# Principle of Least Action & Euler-Lagrange Equations

1. Jan 30, 2007

### ObsessiveMathsFreak

I'll just throw down some definitions and then ask my question on this one.

In a conservative system, the Lagrangian, in generalised coordinates, is defined as the kinetic energy minus the potential energy.

$$L=L(q_i,\dot{q}_i,t) = K(q_i,\dot{q}_i,t) - P(q_i,t).$$
All $$q_i$$ here being functions of t.

It satisfies the Euler-Lagrange equations in all its generalised coordinates.

$$\frac{d}{dt}\left(\frac{\partial L}{\partial \dot{q}_i}\right) - \frac{\partial L}{\partial q_i} = 0 \ \ \ forall i=1,2,\ldots,n$$

The "Action" of a path betwwen two points is the integral of the Lagrangian along that path.
$$A = \int_{t_1}^{t_2} L(q_i,\dot{q}_i,t) dt$$

The Principle of least action states that the path actually taken is the path with with least Action.(The path that minimises the integral).
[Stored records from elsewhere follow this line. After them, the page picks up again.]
First-principles data

Formula  Symmetry  Case  Method  Remark  Calculated smallest direct gap [eV]  measured
2H-MoTe2  -  2D sheet, 1L  DFT (LDA)  -  1.102  bulk MoTe2 (P63/mmc): smallest direct gap = 1.03 eV (room-temperature photoluminescence)
MoReS2Te2  Imm2  (110) slab, thickness t = 10.0 Å  r2SCAN+rVV10  -  0.384  -
Rb5H4Cl  I4/mmm  -  DFT-PBE  -  2.848  -
BN  F-43m  (110) slab, thickness t = 9.0 Å  PBE0@PBE  -  4.941  BN (hexagonal (h-BN), P63/mmc): smallest direct gap = 6.45 eV (film, doped, 300 K, photocurrent excitation spectroscopy)
2H-WTe2  P63/mmc  -  GLLB-SC  -  1.288  -
Sc2Te3  R-3m  -  vdW-DF-cx  -  0.985  -
RhTaO4  I4_1md  (110) slab, thickness t = 9.5 Å  revTPSS  -  0.744  -
TiSn2S4Se2  Cm  -  PBE+D3(BJ)  doubtful: the gap is so narrow that the bands may be crossed or inverted  0.480  -
ordered W0.5Mo0.5O3  Pm  2D sheet, 2-layer stack  PBE0@PBE  -  3.869  -
BaSe2  C2/c  (010) slab, thickness t = 9.6 Å  HSE06@PBE  -  1.824  -
SnGeSe2  P21/m  sheet, 2 layers  rev-vdW-DF2  -  0.884  -
epsilon-FeSi  P213  (001) surface, 4.5 Å film  rev-vdW-DF2  doubtful: the gap is so narrow that the bands may be crossed or inverted  0.215  bulk FeSi (cubic FeSi (B20), P213): smallest direct gap = 0.07 eV (single crystal, 7 K, spectroscopic ellipsometry)
2H-SiC  P6_3mc  (11-20) slab, 9.3 Å slab, dangling bonds saturated with H  PBE0@PBE  -  4.496  bulk SiC (cubic, F-43m): smallest direct gap = 6.0 eV (300 K)
ferroelectric NaNO2  -  (010) slab, thickness t = 5.4 Å  PBEsol+D3(BJ)  -  2.514  bulk NaNO2 (Imm2): optical gap = 3.14 eV (293.15 K, optical absorption edge)
PbSn4Se5  I4/mmm  (100) slab, thickness t = 8.6 Å  DFT-HSE06  -  1.352  -
Al2O3  R3m  (11-20) slab, thickness t = 9.0 Å  DFT-PBEsol  -  3.455  bulk Al2O3 (α (sapphire), R-3c): band gap = 8.8 eV
ordered Cd0.2Zn0.8Se  R3m  (11-20) slab, thickness t = 6.1 Å  DFT-PBEsol  -  1.803  Cd0.2Zn0.8Se (alloy, zincblende, F-43m): band gap = 2.37 eV (film, 300 K, spectroscopic ellipsometry)
RuAs4  P2_1/c  (010) slab, thickness t = 7.6 Å  DFT-HSE06  -  0.416  -
BiSb5Te9  Cm  2D sheet, 2-layer stack  HSEsol  -  0.742  -
δ-CdI2O6  -  2D sheet, 1L  PBE+D3(BJ)  -  3.499  -
ordered Si0.75Ge0.25  Cc  (010) slab, 10.1 Å slab, dangling bonds saturated with H  DFT-PBE  -  0.276  -
wurtzite AlP  P6_3mc  -  PBEsol+D3(BJ)  -  2.260  AlP (F-43m): smallest direct gap = 3.6 eV (298 K, at zone centre)
HgTiN2  P3m1  -  DFT-HSE06  -  2.061  -
ordered SnSe0.5Te0.5  C2/m  2D sheet, 1L  r2SCAN+rVV10  -  0.864  -
LiAlH4  P-43m  (110) slab, thickness t = 11.3 Å  DFT-r2SCAN  -  4.439  -
wurtzite GaP  -  -  PBE+D3  -  1.420  GaP (P63mc): band gap = 2.19 eV (nanostructure, film, 10 K, photoluminescence excitation)
ordered InP0.4As0.6  R3m  (11-20) slab, thickness t = 6.4 Å  DFT-PBEsol  -  0.753  InP0.4As0.6 (alloy, F-43m): band gap = 0.79 eV (film, 77 K, photoluminescence)
ordered In0.5Ga0.5Se  R3m  -  HSE06@PBE  doubtful: the step to a band edge, which was taken from another method's bands, may not hold here  0.745  -
ordered W0.5Mo0.5Se2  Pmmn  2D sheet, 2-layer stack  PBE+D3(BJ)  -  1.314  bulk W0.5Mo0.5Se2 (alloy, P63/mmc): smallest direct gap = 1.56 eV (optical absorption at room temperature)
SnSb2Te4  R-3m  2D sheet, 1L  DFT (LDA)  -  0.808  -
TiO2-II  Pbcn  (100) surface, 11.3 Å film  DFT-PBE  -  2.453  bulk TiO2 (anatase, I41/amd): smallest direct gap = 3.5 eV
InAlPSb  P3m1  (11-20) surface, 8.5 Å film  DFT-PBE  -  1.285  -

For the path to have least action, the Euler-Lagrange equations are a neccessary condition .

Now here is my question. Are the Euler-Lagrange equations a sufficient condition for the path to have least action? It seems so to me, but can anyone confirm this?

2. Jan 30, 2007

### Roman

hi,

I would say yes, because:
the Euler-Lagrange equations can be derived from the "action" integral.
The solution of Lagrange equations minimises the integral

3. Jan 30, 2007

### cesiumfrog

I think the principle actually says that the physical system will take a path of stationary action (ie. it could be a maximum, or just a local minimum, etc), and that this is equivalent to being a solution of the Euler-Lagrange equations. Hence, no, I don't think the equations are sufficient if you want the least action (especially not the global minimum).

4. Jan 30, 2007

### Crosson

Expanding on what cesiumfrog said, a solution to the Euler-lagrange equations has maximal action, minimal action, or something in between corresponding to an "inflection point".
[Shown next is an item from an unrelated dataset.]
- monoclinic hafnium zirconate [#7], (Al_Hf + V_O) complex, polar orthorhombic phase, Hf and Zr in alternate (001) planes, charge +1, on the O site with 2 Hf at 2.04 to 2.13 Å and 1 Zr at 2.17 Å: DFT (r2SCAN) (remark: such values missed their lab check, which had only other elements) initial-state Zr 3d binding-energy shift from the perfect crystal (one atom 3.2 Å from the defect's centre) 0.18 eV, initial-state Hf 4f binding-energy shift from the perfect crystal (one atom 3.3 Å from the defect's centre) 0.12 eV, initial-state Zr 3d binding-energy shift from the perfect crystal (one atom 3.4 Å from the defect's centre) 0.31 eV, initial-state Zr 3d binding-energy shift from the perfect crystal (one atom 3.9 Å from the defect's centre) 0.04 eV, initial-state Zr 3d binding-energy shift from the perfect crystal (one atom 5.6 Å from the defect's centre) 0.38 eV
- aqueous reaction with reactants H2O2 and GeH(GeH3)(SiH3)2 and products H2O and GeH(GeH3)(SiH3)(OSiH3), undissociated molecules at 1 mol/L in pure water, no explicit solvent: ωB97M-V/SMD//B3LYP-D4 (remark: checked against only a few measurements) Gibbs energy of reaction at 25 °C -412.6 kJ/mol, electronic energy of reaction -426.3 kJ/mol
- a-InGaO (In:Ga = 1:1), O atom (bonded to 2 In and 1 Ga; 3.43 Å from the defect) at an O vacancy (charge +2; the missing O was bonded to 4 In; nearest metals In at 2.1 Å, In at 2.2 Å, In at 2.5 Å, In at 2.7 Å and Ga at 3.7 Å): DFT (r2SCAN) (remark: not checked against measurements; a learned potential made the glass; without the cell's charged background, about 0.2 eV higher per unit of positive charge; with the core hole its sign may differ) initial-state O 1s binding-energy shift (relative to its element's mean in the defect-free film) -0.13 eV, initial-state O 1s binding-energy shift (relative to the same atom without the defect) 0.11 eV
- gaseous Fe(CO)⁻, quartet, anion of: carbonyliron: ωB97X-D3(BJ) Hirshfeld charge on the Fe atom -0.60 e, Hirshfeld charge on the carbonyl ligand -0.40 e, Hirshfeld spin population on the Fe atom 3.46, Hirshfeld spin population on the carbonyl ligand -0.46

We can use the Euler-Lagrange equations to find the shortest path between two points A and B on the surface of a sphere. This path is the segment of the "great circle" that passes through A and B. This segment has minimal distance, but the complement of this segment on the great circle has maximal distance, but it also satisfies the euler-lagrange equations.

5. Jan 31, 2007

### ObsessiveMathsFreak

OK, but if we ammend to the Euler-Lagrange equations the condition that is I believe $$\frac{\partial^2 L}{\partial \dot{q}_i^2}>0$$ as a neccessary condition for a path of least action.
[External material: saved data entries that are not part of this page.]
* alpha-Bi2SeO5 (Aem2), neutral Xe interstitial, 32-atom cell: r2SCAN+rVV10 calculated widest band gap in the vicinity of the Fermi level 3.015 eV, calculated energy gap between occupied and unoccupied states 3.015 eV
* monoclinic Lu2Ti2O7 (lutetium titanate) (No. 12), Ca on the Lu site, 1 in 6: AM05 (remark: doubtful: the moment doesn't fit the electron count, so bands are partly filled on this k-mesh) calculated widest band gap in the vicinity of the Fermi level 3.693 eV, calculated energy gap between occupied and unoccupied states 0.000 eV
* KBaSb (P63/mmc): HLE17 calculated widest band gap in the vicinity of the Fermi level 0.926 eV, calculated energy gap between occupied and unoccupied states 0.926 eV
* tetragonal SrHfO3 (I4/mcm), Zr substituting for Sr, 1 in 8: HSE06 hybrid DFT calculated widest band gap in the vicinity of the Fermi level 4.149 eV, calculated energy gap between occupied and unoccupied states 1.051 eV, M_tot per cell 2 Bohr magnetons, largest atomic spin magnetic moment 0.963 Bohr magnetons [measured: undoped SrHfO3 (cubic perovskite, Pm-3m): band gap = 6.1 eV]
* stannite Cu2HgSiTe4 (No. 121): CAM-B3LYP calculated widest band gap in the vicinity of the Fermi level 3.392 eV, calculated energy gap between occupied and unoccupied states 3.392 eV
* LuOBr (lutetium oxybromide), Te on the Br site in a sheet, 25% Te: optPBE-vdW (remark: doubtful) calculated widest band gap in the vicinity of the Fermi level 1.017 eV
* Pt3S5Te, ultrathin sheet: GFN1-xTB (tight binding) calculated widest band gap in the vicinity of the Fermi level 0.988 eV, calculated energy gap between occupied and unoccupied states 0.988 eV
* monoclinic Cu3F4H2O2 (No. 14): BEEF-vdW (remark: not the ground state) calculated widest band gap in the vicinity of the Fermi level 0.375 eV, calculated energy gap between occupied and unoccupied states 0.375 eV
* orthorhombic K2LiSb (No. 63), neutral Sb-site vacancy, 32-atom cell: RS-DDH (remark: doubtful) calculated widest band gap in the vicinity of the Fermi level 0.653 eV, calculated energy gap between occupied and unoccupied states 0.653 eV
* triclinic LiNa3O5W (No. 2): HSE06 hybrid DFT calculated widest band gap in the vicinity of the Fermi level 5.140 eV, calculated energy gap between occupied and unoccupied states 5.140 eV
* wurtzite-derived N3PZn2: HSE06 hybrid DFT calculated widest band gap in the vicinity of the Fermi level 4.149 eV, calculated energy gap between occupied and unoccupied states 4.149 eV [measured: band gap = 4.2 eV (powder, N K-edge X-ray emission and absorption spectroscopy)]
* trigonal HfS2Se2Zr (No. 156): GW (G₀W₀@r2SCAN) calculated widest band gap in the vicinity of the Fermi level 1.361 eV, calculated energy gap between occupied and unoccupied states 1.361 eV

Is this condition, along with Euler-Lagrange, sufficient for the path to be of least action?

6. Feb 3, 2007

### coalquay404

The principle of least action is actually a misnomer, at least in so far as it is related to physics. What you're actually looking for are those paths in the configuration space for which the value of the action is stationary, i.e., those paths along which the action takes either its minimum, maximum, or shoulder-point value.

The Euler-Lagrange equations are certainly a necessary condition for the action to have a least value, but they are not a sufficient condition. For the action to have a minimum value along a path, one needs the path to satisfy not only the Euler-Lagrange equations, but also the second-variational inequality.